Watch the Complete Video Tutorial on YouTube - Step-by-step guide for setting up and deploying the entire system.
The ML Cyber Attack Prediction System is a comprehensive, cloud-native solution for real-time network traffic analysis and cyber attack detection using machine learning.

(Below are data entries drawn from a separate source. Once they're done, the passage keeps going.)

Output of a DFT surrogate for materials that may not exist:

SnZnO<sub>3</sub> [R-3, #148], barium atom occupying a tin lattice site by ML-r²SCAN with HSE06 band edges (remark: further charges may be stable) → transition level above valence band (+1/0) 0.97 eV
HgGa4P4Se [R3m], Ge on Ga's site by ML-r²SCAN with HSE06 band edges (remark: further charges may be stable) → transition level above valence band (+1/0) 1.54 eV
BaSi<sub>6</sub>H<sub>8</sub> [Imm2, #44], vacant hydrogen site by ML-DD-RSH-CAM (remark: further charges may be stable) → transition level above valence band (+1/0) 1.53 eV
GaGeO3 [R-3], Ga on Ge's site by ML-DD-RSH-CAM (remark: further charges may be stable) → transition level above valence band (+1/0) 1.07 eV
SnBa<sub>5</sub>Te<sub>6</sub> [C2/m, #12], fluorine atom occupying a tellurium lattice site by ML-r²SCAN+rVV10 with HSE06 band edges (remark: further charges may be stable) → transition level above valence band (+1/0) 2.07 eV
MoCa<sub>3</sub>N<sub>4</sub> [Pmn2<sub>1</sub>, #31], native molybdenum interstitial by ML-DFT-HSE06 (remark: further charges may be stable) → transition level above valence band (+1/0) 2.84 eV
Zn<sub>2</sub>GeSiN<sub>4</sub> [I-4, #82], aluminum atom occupying a zinc lattice site by ML-DFT-HSE06 (remark: further charges may be stable) → transition level above valence band (+1/0) 3.99 eV
La<sub>2</sub>CaO<sub>4</sub> [P2<sub>1</sub>/c, #14], chlorine atom occupying an oxygen lattice site by ML-r²SCAN with HSE06 band edges (remark: further charges may be stable) → transition level above valence band (+1/0) 4.67 eV
YAgO<sub>2</sub> [R-3m, #166], yttrium-on-silver antisite by ML-r²SCAN with HSE06 band edges (remark: further charges may be stable) → transition level above valence band (+1/0) 2.66 eV
Ba6Rh5O15 [R32], O vacancy by ML-DFT-HSE06 (remark: further charges may be stable) → transition level above valence band (+1/0) 0.78 eV
Zn<sub>5</sub>Mg<sub>2</sub>B<sub>4</sub>Se<sub>9</sub>S<sub>4</sub> [C2/m, #12], native boron interstitial by ML-r²SCAN with HSE06 band edges (remark: further charges may be stable) → transition level above valence band (+1/0) 1.46 eV
BaWO4 [I41/a], O vacancy by ML-r²SCAN with HSE06 band edges (remark: further charges may be stable) → transition level above valence band (+1/0) 3.28 eV
Ag<sub>3</sub>BO<sub>3</sub> [R-3c, #167], strontium atom occupying a silver lattice site by ML-r²SCAN with HSE06 band edges (remark: further charges may be stable) → transition level above valence band (+1/0) 2.07 eV
B<sub>2</sub>O<sub>3</sub> [P-42<sub>1</sub>c, #114], hydrogen interstitial defect by ML-r²SCAN with HSE06 band edges (remark: further charges may be stable) → transition level above valence band (+1/0) 5.37 eV
Ba2Hg3Sb4 [P21/c], Se on Sb's site by ML-r²SCAN+rVV10 with HSE06 band edges (remark: further charges may be stable) → transition level above valence band (+1/0) 0.35 eV
Al<sub>4</sub>BeS<sub>7</sub> [Pmn2<sub>1</sub>, #31], sulfur-on-aluminum antisite by ML-DFT-HSE06 (remark: further charges may be stable) → transition level above valence band (+1/0) 1.17 eV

This enterprise-grade system combines cutting-edge ML algorithms with scalable AWS infrastructure to provide robust network security monitoring and threat prediction capabilities.

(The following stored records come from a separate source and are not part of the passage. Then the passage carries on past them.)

Estimates, from a fitted model

# ML-estimated mean atomic volume [Å³/atom]; ML-estimated Debye temperature [K]; ML-estimated highest phonon frequency [cm⁻¹]
Cu0.25Cd0.75Sb2F12 14.32 235 740
C14LiNa12O2S1.98W0.02 16.16 346 1800
GdH2BrO2 13.12 302 2200
YAgOTe 20.1 231 440
RbP3O8 14.21 353 1300
Ca2MgMoO6 11.52 565 800
NbH6SeO2Cl5 16.98 198 2700
Ca3Ga11 20.2 275 240
cubic Rb2FeCuBr6 (space group Fm-3m) 29.3 152 220
KSm(PSe3)2 26.7 174 450
Ti0.91La0.09O2 (space group I41/amd) 11.35 565 840
I3.9F0.1Se5 35.0 117 290
CsScTe2O8 16.09 324 860
SrO13 15.21 239 1500
Sr2Ca3ZnP4 25.2 348 300
Ca2TaN3 15.39 392 850
DyV4O8 10.74 539 720
KCrZrO4 13.35 507 760
Fe5B2.14P0.86 9.62 559 670
KInP2H2O8 12.09 393 2100
MoH3CO6 11.04 313 3200
S3Sn8Fe4H6N8 15.50 260 1700
MgGe2Fe3 14.17 407 340
PGe2BrO7 15.14 343 1200
CsNa2NdCl6 29.4 195 270
Rb3Y0.54Pr1.46B3O9 15.31 332 1300
S0.04Zr0.96 22.9 271 240
MnGa2S3O 19.77 315 560
LiO3Br 13.27 322 820
Gd4Ge2S3O7 (space group I41/amd) 15.49 349 700
tetragonal CoSn2Se5 (space group I4/mcm) 24.3 193 240
Cr4Bi3 20.8 216 250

Estimates from a network trained on simulations for known or invented materials (not calculations)

LiCrO4F [C2/m, #12]
functional: ML-hybrid DFT (HSE06)
predicted band gap: 3.29 eV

# Neural-network predictions

ML-r²SCAN+rVV10 run on film of lithium peroxide (10-10) (P63/mmc) on silica(110) (I-42d) (remark: this method failed a lab check) finished: work of separation = 1.43 J/m²
an ML model of a dielectric-dependent hybrid with spin–orbit coupling run on lanthanum scandate/Ba0.5Pb0.5HfO3 heterojunction on a (001) BaSnO3 substrate (remark: this method failed a lab check) finished: hole barrier from the first layer into the second = -0.38 eV
ML-r²SCAN+rVV10 run on amorphous As8Se78Ga14 (remark: a learned potential made the glass) finished: Young's modulus = 16.9 GPa
ML-r²SCAN+rVV10 with HSE06 band edges run on selenium(10-10) (P3121) on top of bismuth metasilicate (110) (Cmc21), lattice match 2 finished: valence offset (film less substrate) = 0.90 eV
ML-r2SCAN meta-GGA run on Al-Zn-Ga-Cu compound AlZn5Ga4Cu4 (space group I-4, no. 82) finished: formation energy = -0.05 eV per atom
ML-r2SCAN meta-GGA run on a-Si–Ga–O–N (28.2 at.% Si, 12.1 at.% Ga, 29.8 at.% O and 29.8 at.% N) (remark: a learned potential made the glass) finished: static dielectric constant = 8.1
ML-r²SCAN+rVV10 run on a-Ti–In–Sc–Zr–O (17.4 at.% Ti, 13.1 at.% In, 4.7 at.% Sc, 1.1 at.% Zr and 63.7 at.% O) (remark: a learned potential made the glass) finished: Young's modulus = 119 GPa
ML-r2SCAN meta-GGA run on CuGeHo3S7 (space group P63, no. 173) finished: electronic permittivity = 7.13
Properties predicted by machine learning for materials that may not exist (not first-principles results)

At the ML-r²SCAN+rVV10 level, Pm-3n Nb3Te(100) on Pnma GdGaO3(100) (remark: this method failed a lab check) shows a work of separation of 2.37 J/m2.
According to ML-r²SCAN+rVV10, P63/mmc Ti2GaN(10-10) on I4/mmm TiAl3(101) (remark: this method failed a lab check) has a work of separation of 2.21 J/m2.
According to ML-r²SCAN+rVV10, a film of TaAs2(100) (C2/m) on BaMgF4(010) (Cmc21) (remark: this method failed a lab check) has a work of separation of 0.47 J/m2.
At the ML-r²SCAN+rVV10 level, P-1 HfZrO4(001) [baddeleyite (001)] on Cmcm ZrSi2(021) (remark: this method failed a lab check) shows a work of separation of 1.54 J/m2.
At the ML-r²SCAN+rVV10 level, a film of Bi(0001) (R-3m) on Li3P(10-10) (P63/mmc) (remark: this method failed a lab check) shows a work of separation of 0.41 J/m2.
At the ML-r²SCAN+rVV10 level, a film of TaAs2(100) (C2/m) on MoSe2(0001) (P63/mmc) (remark: this method failed a lab check) shows a work of separation of 0.47 J/m2.
At the ML-r²SCAN+rVV10 level, a film of V2C(010) (Pbcn) on FeNi3(100) (Pm-3m) (remark: this method failed a lab check) shows a work of separation of 4.81 J/m2.
According to ML-r²SCAN+rVV10, a film of BaSrTi2O6(110) (I4mm) [perovskite (100)] on MoSe2(0001) (P63/mmc), lattice match 2 (remark: this method failed a lab check) has a work of separation of 0.50 J/m2.
According to ML-r²SCAN+rVV10, a film of MnBi(10-10) (P63/mmc) on NiAs(10-11) (P63/mmc) (remark: this method failed a lab check) has a work of separation of 1.61 J/m2.
At the ML-r²SCAN+rVV10 level, a film of SrGeO3(10-1) (C2/c) on As2Te3(100) (C2/m) (remark: this method failed a lab check) shows a work of separation of 0.29 J/m2.
According to ML-r²SCAN+rVV10, a film of Nd2O2S(0001) (P-3m1) on NdN(100) (Fm-3m) (remark: this method failed a lab check) has a work of separation of 1.02 J/m2.
According to ML-r²SCAN+rVV10, a film of LiF(100) (Fm-3m) on CdTe(111)B (F-43m) (remark: this method failed a lab check) has a work of separation of 0.28 J/m2.
At the ML-r²SCAN+rVV10 level, a film of In2S3(001) (I41/amd) on SrO2(001) (I4/mmm) (remark: this method failed a lab check) shows a work of separation of 0.44 J/m2.
According to ML-r²SCAN+rVV10, a film of Ru5Si3(010) (Pbam) on RbH(100) (Fm-3m) (remark: this method failed a lab check) has a work of separation of 1.17 J/m2.
According to ML-r²SCAN+rVV10, a film of Co(0001) (P63/mmc) on CuGaSe2(103) (I-42d) (remark: this method failed a lab check) has a work of separation of 1.89 J/m2.
At the ML-r²SCAN+rVV10 level, a film of TaAs(001) (I41md) on ZnGa2O4(100) (Fd-3m) (remark: this method failed a lab check) shows a work of separation of 3.76 J/m2.
According to ML-r²SCAN+rVV10, a film of Sn(110) (I41/amd) on SrBi2Ta2O9(100) (Cmc21) (remark: this method failed a lab check) has a work of separation of 1.06 J/m2.
At the ML-r²SCAN+rVV10 level, a film of DyNiSb(110) (F-43m) on HfZrO4(001) (P21) [ferroelectric hafnia (100)] (remark: this method failed a lab check) shows a work of separation of 1.54 J/m2.
According to ML-r²SCAN+rVV10, Im-3m Li(110) on I4/mcm Nb5Si3(101) (remark: this method failed a lab check) has a work of separation of 2.09 J/m2.
According to ML-r²SCAN+rVV10, Fm-3m Al(111) on Fm-3m NaF(100) (remark: this method failed a lab check) has a work of separation of 0.29 J/m2.
According to ML-r²SCAN+rVV10, a film of La2O2S(0001) (P-3m1) on CuAl2(110) (I4/mcm) (remark: this method failed a lab check) has a work of separation of 1.35 J/m2.
At the ML-r²SCAN+rVV10 level, a film of CaTiO3(010) (Pnma) on Ag2BaSnS4(001) (I222), lattice match 3 (remark: this method failed a lab check) shows a work of separation of 0.67 J/m2.
At the ML-r²SCAN+rVV10 level, a film of LuMg(111) (Pm-3m) on TiSi2(001) (Fddd) (remark: this method failed a lab check) shows a work of separation of 2.81 J/m2.
At the ML-r²SCAN+rVV10 level, Fm-3m ZrC(100) on P3221 CaIr2P2(0001) (remark: this method failed a lab check) shows a work of separation of 2.14 J/m2.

Within ML-r²SCAN+rVV10, Pd₂Si(101̄1) with a V(110) overlayer (remark: this method failed a lab check) is found to have a work of adhesion (at most twice the metal's surface energy) of 3.8 J/m².

MoN(101̄1) with a CoAl(110) overlayer was studied in ML-r²SCAN+rVV10 (remark: this method failed a lab check), where its work of adhesion (at most twice the metal's surface energy) equals 3.4 J/m².

ThO₂(110) with a Pt(001) overlayer was studied in ML-r²SCAN+rVV10 (remark: this method failed a lab check), where its work of adhesion (at most twice the metal's surface energy) equals 1.5 J/m².

Bi(0001) on LaInO3(010) (orthorhombic perovskite structure) was studied in ML-r²SCAN+rVV10 (remark: this method failed a lab check), where its work of adhesion (at most twice the metal's surface energy) equals 0.6 J/m².

Within ML-r²SCAN+rVV10, NbN(110) with a Pd(111) overlayer (remark: this method failed a lab check) is found to have a work of adhesion (at most twice the metal's surface energy) of 3.8 J/m².

Ta-terminated tungsten carbide-structured TaN(0001) with a Pt(111) overlayer was studied in ML-r²SCAN+rVV10 (remark: this method failed a lab check), where its work of adhesion (at most twice the metal's surface energy) equals 4.2 J/m².

Within ML-r²SCAN+rVV10, Zn(0001) on C-ended W2C(110) (ζ-Fe2N structure) (remark: this method failed a lab check) is found to have a work of adhesion (at most twice the metal's surface energy) of 1.1 J/m².

Within ML-r²SCAN+rVV10, B-terminated HfB₂(0001) with a Pt(001) overlayer (remark: this method failed a lab check) is found to have a work of adhesion (at most twice the metal's surface energy) of 5 J/m².

CaO(001) with a Re(0001) overlayer was studied in ML-r²SCAN+rVV10 (remark: this method failed a lab check), where its work of adhesion (at most twice the metal's surface energy) equals 0.9 J/m².

Within ML-r²SCAN+rVV10, β-gallia-structured Ga₂O₃(010) with a Ru(0001) overlayer (remark: this method failed a lab check) is found to have a work of adhesion (at most twice the metal's surface energy) of 2.4 J/m².

Within ML-r²SCAN+rVV10, LaAlO₃(101̄0) with a CoAl(110) overlayer (remark: this method failed a lab check) is found to have a work of adhesion (at most twice the metal's surface energy) of 1.1 J/m².

Within ML-r²SCAN+rVV10, Al₂SiO₅(101) with a Co(0001) overlayer (remark: this method failed a lab check) is found to have a work of adhesion (at most twice the metal's surface energy) of 1.0 J/m².

Within ML-r²SCAN+rVV10, BaO(110) with a Sc(0001) overlayer (remark: this method failed a lab check) is found to have a work of adhesion (at most twice the metal's surface energy) of 1.9 J/m².

Within ML-r²SCAN+rVV10, SnO2-terminated BaSnO₃(001) with a Cu(111) overlayer (remark: this method failed a lab check) is found to have a work of adhesion (at most twice the metal's surface energy) of 1.6 J/m².

NaTaO₃(010) with a Rh(111) overlayer was studied in ML-r²SCAN+rVV10 (remark: this method failed a lab check), where its work of adhesion (at most twice the metal's surface energy) equals 0.8 J/m².

LaScO₃(001) with a Fe(110) overlayer was studied in ML-r²SCAN+rVV10 (remark: this method failed a lab check), where its work of adhesion (at most twice the metal's surface energy) equals 1.8 J/m².

quartz-structured GeO₂(0001) with a Na(110) overlayer was studied in ML-r²SCAN+rVV10 (remark: this method failed a lab check), where its work of adhesion (at most twice the metal's surface energy) equals 0.46 J/m².

Within ML-r²SCAN+rVV10, IrSi(010) with a Ni(001) overlayer (remark: this method failed a lab check) is found to have a work of adhesion (at most twice the metal's surface energy) of 4.5 J/m².

Within ML-r²SCAN+rVV10, LiTaO₃(112̄0) with an Os(0001) overlayer (remark: this method failed a lab check) is found to have a work of adhesion (at most twice the metal's surface energy) of 1.8 J/m².

Within ML-r²SCAN+rVV10, α-silicon nitride-structured Si₃N₄(101̄0) with an In(101) overlayer (remark: this method failed a lab check) is found to have a work of adhesion (at most twice the metal's surface energy) of 1.1 J/m².

NaTaO₃(010) with a Co(0001) overlayer was studied in ML-r²SCAN+rVV10 (remark: this method failed a lab check), where its work of adhesion (at most twice the metal's surface energy) equals 0.7 J/m².

BaO-terminated BaTiO₃(001) with an In(101) overlayer was studied in ML-r²SCAN+rVV10 (remark: this method failed a lab check), where its work of adhesion (at most twice the metal's surface energy) equals 0.6 J/m².

corundum-structured In₂O₃(112̄0) with a Na(110) overlayer was studied in ML-r²SCAN+rVV10 (remark: this method failed a lab check), where its work of adhesion (at most twice the metal's surface energy) equals 0.6 J/m².

Within ML-r²SCAN+rVV10, Cu3Au(111) on BaF2(111) (fluorite structure) (remark: this method failed a lab check) is found to have a work of adhesion (at most twice the metal's surface energy) of 0.48 J/m².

- Real-time Network Monitoring: Captures and analyzes live network traffic flows
- Machine Learning-based Detection: Uses AutoEncoder anomaly detection with SGD classification
- Auto-scaling Infrastructure: Automatically scales based on traffic load
- Continuous Deployment: Automated CI/CD pipelines for seamless updates
- Web Dashboard: Modern Next.js interface for monitoring and management
- High Availability: Load-balanced architecture with multi-AZ deployment
The system consists of two main components working in tandem:
┌─────────────────────────────────────────────────────────────────┐
│ ML Cyber Attack Prediction System │
├─────────────────────────────────────────────────────────────────┤
│ │
│ ┌──────────────────┐ ┌──────────────────────┐ │
│ │ monitor-app │ HTTP │ ml-service │ │
│ │ │ API │ │ │
│ │ • Next.js UI ├────────►│ • Flask ML API │ │
│ │ • Network Agent │ │ • AutoEncoder │ │
│ │ • Scapy Capture │ │ • Attack Classifier │ │
│ └──────────────────┘ └──────────────────────┘ │
│ ▲ ▲ │
│ │ │ │
│ ┌──────┴──────────────────────────────────────────┴──────┐ │
│ │ AWS Infrastructure (CloudFormation) │ │
│ │ • Application Load Balancer │ │
│ │ • Auto Scaling Groups │ │
│ │ • CodePipeline CI/CD │ │
│ └──────────────────────────────────────────────────────────────┘ │
└─────────────────────────────────────────────────────────────────┘
The diagram above illustrates the complete data flow and deployment pipeline of the ML Cyber Attack Prediction System, showing how network traffic is captured, processed, and analyzed for threat detection.
CyberAttackPrediction/
├── CF_NETWORK_ATTACK_PREDICTION.yml # CloudFormation infrastructure template
├── monitor-app/ # Network monitoring & web dashboard
│ ├── app/ # Next.js application
│ ├── network_agent/ # Python network traffic capture agent
│ └── code-deploy-scripts/ # Deployment automation scripts
├── ml-service/ # Machine learning prediction service
│ ├── ml_ec2_service.py # Flask API server
│ ├── modules/ # ML pipeline components
│ ├── artifacts/ # Trained models storage
│ └── code-deploy-scripts/ # Deployment automation scripts
└── README.md # This file
This project includes a comprehensive AWS CloudFormation template (CF_NETWORK_ATTACK_PREDICTION.yml) that automates the entire infrastructure setup with just a few clicks!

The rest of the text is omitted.